Hear all about it: Kingfisher

The local band performed an acoustic set.

Kingfisher, an eight-piece Philadelphia based jazz fusion band, visited The Temple News’ newsroom Sunday to perform an acoustic set. After its performance, the group sat down for a Q&A session.

Though R.J. Mcghee (trombone) and Zach Winger (alto saxophone) could not make it, David Frebowitz (bass guitar), Marc Jaffee (guitar), Ethan Fisher (keyboard), Bogi Trifunovic (drums), Spencer Edgers (tenor saxophone), Andrew Carson (trumpet), played Sunday.

The Temple News: How did you guys get started?

BT: [Jaffee] and I actually went to School of Rock in Huntington Valley and we met each other there. We decided to start a group where we did rock but also threw in elements of funk and jazz and fusion, that kind of stuff. … We decided we probably needed a bassist to get more low-end in. A friend of ours who knew [Frebowitz] asked him if he wanted to play and he said yes.

AC: They actually got the horns into the band for a battle of the bands competition in World Cafe Live, to win a trip to play at South by Southwest, which we won.

DF: We got to see a lot of pretty cool artists, that was a good time, just seeing Austin, Texas with the whole band.

The Temple News: You guys mentioned SXSW, what would be some other highlights of the band?

DF: Last summer we played a festival called Groove in the Grove.
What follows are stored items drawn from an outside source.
At the PET-OMAD-S (machine-learned potential) level, KRbCdSnCl6 (R3) shows a V/N of 29 Å³/atom.
At the HSE06 level, NiCu3In2 (P-3m1) (+1.2% equibiaxial strain in (10-10)) shows a calculated band gap of 0.0 eV.
According to SCAN, Ti2C (P42/mnm) (lattice fixed to that of Zr2C) has a N(E) within ~0.2 eV of E_F of 0.862 states/eV per atom.
According to HSE06, AgCuHgSiS4 (I-4) has a calculated band gap of 1.6 eV.
At the LDA (VWN) level, VAu (P4/nmm) (external pressure of 16 GPa) shows a N(E) within ~0.2 eV of E_F of 1.371 states/eV per atom, a mean Fermi velocity ⟨v_F⟩ of 2.065 10⁵ m/s and a highest spin magnetic moment among all atomic sites of 0.000 Bohr magnetons.
According to TM, LaNbO4 (Cmc21) has a V/N of 14 Å³/atom. In experiments on LaNbO4 (C2/c), the volume is 13.85 Å³/atom (diffraction).
At the r²SCAN+D3(BJ) level, K2NiF4-type Rb2MgF4 (I4/mmm) shows a low-frequency dielectric constant of 5.
According to r²SCAN, LiFeZr2O6 (R3) has a highest spin magnetic moment among all atomic sites of 4.063 Bohr magnetons.
According to PBEsol, InGaAl2P2Sb2 (P2) has a ΔE_f of -0.2 eV atom⁻¹.
At the r²SCAN+D3(BJ) level, CCl2F2 (Fdd2) (external pressure of 6 GPa) shows a longest F bond length in the first coordination shell of 1.334 Å and a relative volume change of -23.73 %.
At the r²SCAN level, Rb2CaMgSb2 (P-4m2) (remark: doubtful) shows a hole effective mass (harmonic mean over directions) of 0.889 m_0.
At the r²SCAN+rVV10 level, Rb2CaThTe4 (P2/m) shows a ΔE_f of -1.6 eV atom⁻¹.
According to MACE-MPA-0 (machine-learned potential), Sr4ZnCdBi4 (Cm) ((001) plane strained biaxially by +3.6%, remaining dimensions unchanged) (remark: without LO-TO splitting) has a highest-frequency Γ mode without LO–TO splitting of 122 1/cm.
At the BEEF-vdW level, TiW2Sb (P42/mmc) shows a N(E) within ~0.2 eV of E_F of 0.544 states/eV per atom.
At the r²SCAN level, InBiTa2O8 (P-1) (+1.6% equibiaxial strain in (001)) shows a V/N of 13 Å³/atom.
At the HSEsol level, delafossite YCuO2 (R-3m) ([11-20]–[1-100] shear strain: +3%) shows a calculated band gap of 3.8 eV. In experiments on unstrained YCuO2 (phase not stated), the optical gap is 3.5 eV.
At the MACE-MPA-0 (machine-learned potential) level, SrHfO3 (R-3c) shows a ΔE_f of -3.6 eV atom⁻¹. In experiments on SrHfO3 (monoclinic), the formation enthalpy is -1827 kJ/mol.
According to PBEsol, ZnAl4As4S (R3m) ((0001) plane strained biaxially by +2.4%, remaining dimensions unchanged) (remark: without LO-TO splitting) has a highest-frequency Γ mode without LO–TO splitting of 427 1/cm.
According to r²SCAN, In2Si2O7 (C2/m) has a low-frequency dielectric constant of 9.
According to rVV10, TaWSe3Te (P3m1) (remark: without LO-TO splitting) has a highest-frequency Γ mode without LO–TO splitting of 273 1/cm.
At the PET-OMat-S (machine-learned potential) level, TiAuZnGa (Pmmm) shows a ΔE_f of -0.4 eV atom⁻¹.
At the PBEsol level, Sc3N2 (R-3m) shows a N(E) within ~0.2 eV of E_F of 0.594 states/eV per atom, an elastic constant C11 of 292.6 GPa, an elastic constant C12 of 74.38 GPa, an elastic constant C13 of 39.79 GPa, an elastic constant C33 of 242.4 GPa and an elastic constant C44 of -11.76 GPa.
At the r²SCAN+rVV10 level, Zr2CuP (Amm2) shows a V/N of 17 Å³/atom.
According to PET-OMAD-S (machine-learned potential), NbW3 (Immm) has a ΔE_f of 0.0 eV atom⁻¹.
At the r²SCAN+SOC level, SrCa3Cl4Br4 (Cm) (remark: doubtful: it includes the strain energy of another functional's geometry) shows a ΔE_f of -2.6 eV atom⁻¹.
According to TPSSh, NaTlS2 (P-6m2) has a V/N of 28 Å³/atom.
At the sX-LDA level, SrS (R3m) shows a calculated minimum direct band gap of 3.536 eV. Experimentally, SrS (NaCl type, Fm-3m) has a smallest direct gap of 4.83 eV (single crystal, 2 K, direct gap at X point).
According to r²SCAN, Sn3SiGe4 (Cm) (uniaxial [001] strain of +3%, laterally clamped) has a N(E) within ~0.2 eV of E_F of 0.079 states/eV per atom, an elastic strain energy of 7.679 meV per atom and a tension-positive uniaxial stress of 2.973 GPa.
According to r²SCAN, Hg3PtSn8 (Pm-3m) (remark: without LO-TO splitting) has a highest-frequency Γ mode without LO–TO splitting of 128 1/cm.
According to r²SCAN+D3(BJ), Zr2TiSnS6Se2 (Cm) has a ΔE_f of -1.4 eV atom⁻¹.
At the MN15 level, MgZn3O4 (P-43m) shows a calculated band gap of 4.8 eV. When Mg0.25Zn0.75O (alloy, wurtzite, P63mc) is measured, the band gap is 3.8 eV (film, 300 K, optical absorption).
At the HSE06 level, InAlPAs (Pmm2) (-0.75% [001] uniaxial strain) shows a calculated band gap of 1.7 eV.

Formula  System  Method  Remark  Result
gaseous AsH2Me  name: methylarsine  ωB97M-V without VV10//ωB97X-D3(BJ)  -  dipole moment 0.83 D
gaseous POBr  name: bromooxophosphorus  ωB97M-V without VV10//ωB97X-D3(BJ)  -  dipole moment 1.92 D
free pair of neutral phosphorus and zirconium atoms  lowest electronic state found, positive when Zr carries the partial positive charge  scalar-relativistic r2SCAN  -  dipole moment (1.1 Å apart) 1.79 D; dipole moment (1.2 Å apart) 2.05 D; dipole moment (1.3 Å apart) 2.10 D; dipole moment (1.4 Å apart) -0.56 D; dipole moment (1.5 Å apart) 0.48 D; dipole moment (1.6 Å apart) 1.66 D
gaseous Si(CH3)3(OSi(NH2)3)  -  ωB97X-D3(BJ)  -  dipole moment 0.87 D
gaseous CH3CH(CH3)CHC(CH3)CH3  -  PBE0-D3(BJ)  -  dipole moment 0.37 D; HOMO energy -6.64 eV; calculated HOMO-LUMO gap 6.46 eV; zero-point energy 506.0 kJ/mol; standard entropy at 298 K 386 J/(mol K)
gaseous Co(allyl)(CO)3  -  PBE0-D3(BJ)  -  dipole moment 2.04 D; HOMO energy -6.67 eV; calculated HOMO-LUMO gap 5.75 eV; zero-point energy 255.3 kJ/mol; standard entropy at 298 K 425 J/(mol K); harmonic wavenumber of the strongest infrared band 2111 cm-1
gaseous CuC5ClF6N2, the monomer of Cu3(C5ClF6N2)3 (C5ClF6N2 has SMILES FC(F)(F)c1n[n-]c(C(F)(F)F)c1Cl)  from the crystal with space group P-1, 2 formula units per primitive cell, an ordered model of a disordered crystal  rev-vdW-DF2  -  dipole moment 6.82 D
gaseous BH2  name: boron dihydride  ωB97M-V without VV10//ωB97X-D3(BJ)  -  dipole moment 0.50 D
gaseous YCp2(OiPr)  -  PBE0-D3(BJ)  -  dipole moment 0.18 D; HOMO energy -6.20 eV; calculated HOMO-LUMO gap 4.99 eV; zero-point energy 694.8 kJ/mol; standard entropy at 298 K 549 J/(mol K); harmonic wavenumber of the strongest infrared band 792 cm-1
gaseous Ta(C2H5)F4  -  ωB97X-D3(BJ)  -  dipole moment 2.03 D
gaseous RhBr(CO)2  name: bromodicarbonylrhodium  ωB97M-V without VV10//ωB97X-D3(BJ)  -  dipole moment 3.17 D
free pair of neutral fluorine and bromine atoms  lowest electronic state found, positive when Br carries the partial positive charge  scalar-relativistic r2SCAN  -  dipole moment (0.45 Å apart) -0.01 D; dipole moment (0.5 Å apart) 0.34 D; dipole moment (0.6 Å apart) -3.91 D; dipole moment (0.7 Å apart) -4.10 D; dipole moment (0.8 Å apart) -3.91 D; dipole moment (0.9 Å apart) -3.54 D
gaseous HN(CH3)2  -  PBE0-D3(BJ)  -  dipole moment 0.96 D; HOMO energy -6.40 eV; calculated HOMO-LUMO gap 6.26 eV; zero-point energy 243.0 kJ/mol; standard entropy at 298 K 271 J/(mol K)
gaseous AlMe2(hfac)  hfac: hexafluoroacetylacetonato  PBE0-D3(BJ)  -  dipole moment 1.20 D; HOMO energy -7.49 eV; calculated HOMO-LUMO gap 4.07 eV; zero-point energy 366.5 kJ/mol; standard entropy at 298 K 557 J/(mol K); harmonic wavenumber of the strongest infrared band 1247 cm-1
gaseous Bi(hmds)3  hmds: bis(trimethylsilyl)amido  PBE0-D3(BJ)  -  dipole moment 1.74 D; HOMO energy -6.33 eV; calculated HOMO-LUMO gap 5.49 eV; zero-point energy 1809.3 kJ/mol; standard entropy at 298 K 1101 J/(mol K); harmonic wavenumber of the strongest infrared band 871 cm-1
gaseous CaEt2  -  PBE0-D3(BJ)  -  dipole moment 4.50 D; HOMO energy -4.82 eV; calculated HOMO-LUMO gap 3.41 eV; zero-point energy 323.1 kJ/mol; standard entropy at 298 K 399 J/(mol K); harmonic wavenumber of the strongest infrared band 461 cm-1
gaseous RhBr3  name: rhodium tribromide  ωB97M-V without VV10//ωB97X-D3(BJ)  a ground state's spin is unsure  dipole moment 2.05 D
gaseous Al(C2H5)3  -  ωB97X-D3(BJ)  -  dipole moment 0.00 D
gaseous VO(OH)3  -  PBE0-D3(BJ)  -  dipole moment 1.60 D; HOMO energy -9.21 eV; calculated HOMO-LUMO gap 6.94 eV; zero-point energy 116.8 kJ/mol; standard entropy at 298 K 327 J/(mol K); harmonic wavenumber of the strongest infrared band 3908 cm-1
gaseous CoCp(NH3)  name: ammine(cyclopentadienyl)cobalt  ωB97M-V without VV10//ωB97X-D3(BJ)  -  dipole moment 6.30 D
gaseous IrHCpCl(CO)  -  ωB97X-D3(BJ)  -  dipole moment 5.84 D
gaseous CoH(SiHCl2)Cp(CO)  -  ωB97X-D3(BJ)  -  dipole moment 4.25 D
gaseous Ru(CO)4(N2)  name: tetracarbonyl(dinitrogen)ruthenium  ωB97M-V without VV10//ωB97X-D3(BJ)  -  dipole moment 1.38 D
gaseous GeBrI2  name: bromodiiodogermyl radical  ωB97M-V without VV10//ωB97X-D3(BJ)  -  dipole moment 0.84 D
Simulation summary

We ran r²SCAN on TiGaGe (Cmcm) and found that its colour CIELAB (L*) is 78, its colour CIELAB (a*) is -3, its colour CIELAB (b*) is 2 and its colour CIELAB (C*) is 3.

We ran r²SCAN on Sc2Mg2CuAgAu2 (P-4m2) and found that its colour CIELAB (L*) is 76, its colour CIELAB (a*) is 2, its colour CIELAB (b*) is 10 and its colour CIELAB (C*) is 10.

We ran r2SCAN+rVV10 on NiCo2Te6 (P-31m) and found that its colour CIELAB (L*) is 79, its colour CIELAB (a*) is -2, its colour CIELAB (b*) is 0.00 and its colour CIELAB (C*) is 2.

We ran r²SCAN on BaMg8Ag4 (I4/mmm) and found that its colour CIELAB (L*) is 88, its colour CIELAB (a*) is 1, its colour CIELAB (b*) is 4 and its colour CIELAB (C*) is 4.

We ran r²SCAN on CaYPt2 (Amm2) and found that its colour CIELAB (L*) is 77, its colour CIELAB (a*) is -1, its colour CIELAB (b*) is 2 and its colour CIELAB (C*) is 2.

When Ag3Zn4 (Immm) is calculated with r²SCAN, the colour CIELAB (L*) is 88, the colour CIELAB (a*) is 0.00, the colour CIELAB (b*) is 3 and the colour CIELAB (C*) is 3.

We ran r2SCAN+rVV10 on BaAgAuSb2 (P4/nmm) and found that its colour CIELAB (L*) is 71, its colour CIELAB (a*) is -2, its colour CIELAB (b*) is -4 and its colour CIELAB (C*) is 4.

We ran r²SCAN on CaZr4Zn5 (P4/mmm) and found that its colour CIELAB (L*) is 79, its colour CIELAB (a*) is -2, its colour CIELAB (b*) is 2 and its colour CIELAB (C*) is 3.

When Pd20Sb7 (R-3) is calculated with r²SCAN, the colour CIELAB (L*) is 78, the colour CIELAB (a*) is 0.00, the colour CIELAB (b*) is 7 and the colour CIELAB (C*) is 7.

We ran r²SCAN on Sc4MgRhIr2 (R-3m) and found that its colour CIELAB (L*) is 75, its colour CIELAB (a*) is 4, its colour CIELAB (b*) is 17 and its colour CIELAB (C*) is 17.

When low-temperature phase MnBi (P63/mmc) is calculated with r²SCAN, the colour CIELAB (L*) is 76, the colour CIELAB (a*) is -3, the colour CIELAB (b*) is -2 and the colour CIELAB (C*) is 3.

We ran r²SCAN on Ba2Au5Zn5 (Amm2) and found that its colour CIELAB (L*) is 82, its colour CIELAB (a*) is 0.00, its colour CIELAB (b*) is 6 and its colour CIELAB (C*) is 6.

When CaZn3Ga2 (C2/m) is calculated with r²SCAN, the colour CIELAB (L*) is 81, the colour CIELAB (a*) is 1, the colour CIELAB (b*) is -1 and the colour CIELAB (C*) is 1.

When alpha-PdBi2 is calculated with r²SCAN, the colour CIELAB (L*) is 84, the colour CIELAB (a*) is 0.00, the colour CIELAB (b*) is 0.00 and the colour CIELAB (C*) is 0.00.

When Sr2Cu4AgGe3 (P-4m2) is calculated with r²SCAN, the colour CIELAB (L*) is 79, the colour CIELAB (a*) is 1, the colour CIELAB (b*) is 7 and the colour CIELAB (C*) is 7.

We ran r²SCAN on La3PdAl3Ge2 (P-62m) and found that its colour CIELAB (L*) is 79, its colour CIELAB (a*) is 0.00, its colour CIELAB (b*) is 2 and its colour CIELAB (C*) is 2.

We ran r²SCAN on Nb2MoMn (Fm-3m) and found that its colour CIELAB (L*) is 81, its colour CIELAB (a*) is -3, its colour CIELAB (b*) is -1 and its colour CIELAB (C*) is 3.

We ran r²SCAN on Ni3Zn2Si (Cmmm) and found that its colour CIELAB (L*) is 74, its colour CIELAB (a*) is 3, its colour CIELAB (b*) is 9 and its colour CIELAB (C*) is 10.

When Ni2RuSe4 (P-1) is calculated with r²SCAN, the colour CIELAB (L*) is 75, the colour CIELAB (a*) is 1, the colour CIELAB (b*) is 4 and the colour CIELAB (C*) is 4.

When Zr5Nb (P-62m) is calculated with r²SCAN, the colour CIELAB (L*) is 84, the colour CIELAB (a*) is -1, the colour CIELAB (b*) is 2 and the colour CIELAB (C*) is 2.

When BaNiRhAs2 (I-4m2) is calculated with r²SCAN, the colour CIELAB (L*) is 65, the colour CIELAB (a*) is 2, the colour CIELAB (b*) is -1 and the colour CIELAB (C*) is 3.

We ran r²SCAN on Ir2SnGe (Pmmn) and found that its colour CIELAB (L*) is 77, its colour CIELAB (a*) is -1, its colour CIELAB (b*) is 4 and its colour CIELAB (C*) is 4.

When La2In5Bi5 (C2/m) is calculated with r2SCAN+rVV10, the colour CIELAB (L*) is 84, the colour CIELAB (a*) is 0.00, the colour CIELAB (b*) is 1 and the colour CIELAB (C*) is 1.

We ran r²SCAN on Ti3Rh2Pt2 (C2/m) and found that its colour CIELAB (L*) is 79, its colour CIELAB (a*) is 0.00, its colour CIELAB (b*) is -1 and its colour CIELAB (C*) is 1.

We ran r²SCAN on La2Zn3AlGe4 (P-4m2) and found that its colour CIELAB (L*) is 82, its colour CIELAB (a*) is 0.00, its colour CIELAB (b*) is 1 and its colour CIELAB (C*) is 1.

When Rh6PdPt (C2/m) is calculated with r²SCAN, the colour CIELAB (L*) is 92, the colour CIELAB (a*) is 0.00, the colour CIELAB (b*) is 2 and the colour CIELAB (C*) is 2.

When HfZrPd4Ga2 (P-6m2) is calculated with r²SCAN, the colour CIELAB (L*) is 69, the colour CIELAB (a*) is -4, the colour CIELAB (b*) is -11 and the colour CIELAB (C*) is 12.

We ran r²SCAN on Sc2Nb3Ge3 (Amm2) and found that its colour CIELAB (L*) is 77, its colour CIELAB (a*) is -1, its colour CIELAB (b*) is 5 and its colour CIELAB (C*) is 5.

We ran r²SCAN on ScPtGa4 (Cmcm) and found that its colour CIELAB (L*) is 82, its colour CIELAB (a*) is 0.00, its colour CIELAB (b*) is 0.00 and its colour CIELAB (C*) is 0.00.

We ran r²SCAN on SrPd (Cmcm) and found that its colour CIELAB (L*) is 72, its colour CIELAB (a*) is 1, its colour CIELAB (b*) is 1 and its colour CIELAB (C*) is 2.

We ran r²SCAN on La2RhAl3 (R-3m) and found that its colour CIELAB (L*) is 81, its colour CIELAB (a*) is -1, its colour CIELAB (b*) is 3 and its colour CIELAB (C*) is 3.

We ran r²SCAN on Y2AuGa (P21/m) and found that its colour CIELAB (L*) is 79, its colour CIELAB (a*) is -3, its colour CIELAB (b*) is 12 and its colour CIELAB (C*) is 12.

That was probably one of the coolest experiences I think we’ve had together as a group because we really meshed all our sounds really well during that performance. We played a two-hour set. Our motto that night was “space is the place,” and we brought the whole crowd to space.

BT: Experience Temple Day we opened up for orientation. That was cool, just a bunch of nervous freshmen relaxing to our smooth sounds.

MJ: We played a concert at Girard Hall, and that was a Bernie Sanders fundraiser show, called Berning Man. That was a really cool performance because it was cool to have so many like-minded individuals in one place.

The Temple News: Would you guys say that your variety of tastes adds to your music?

EF: I think that the band is the way it sounds because everyone’s really coming from a completely different world musically. But then when we come together it makes something new, like five different cereals forming together into one bowl.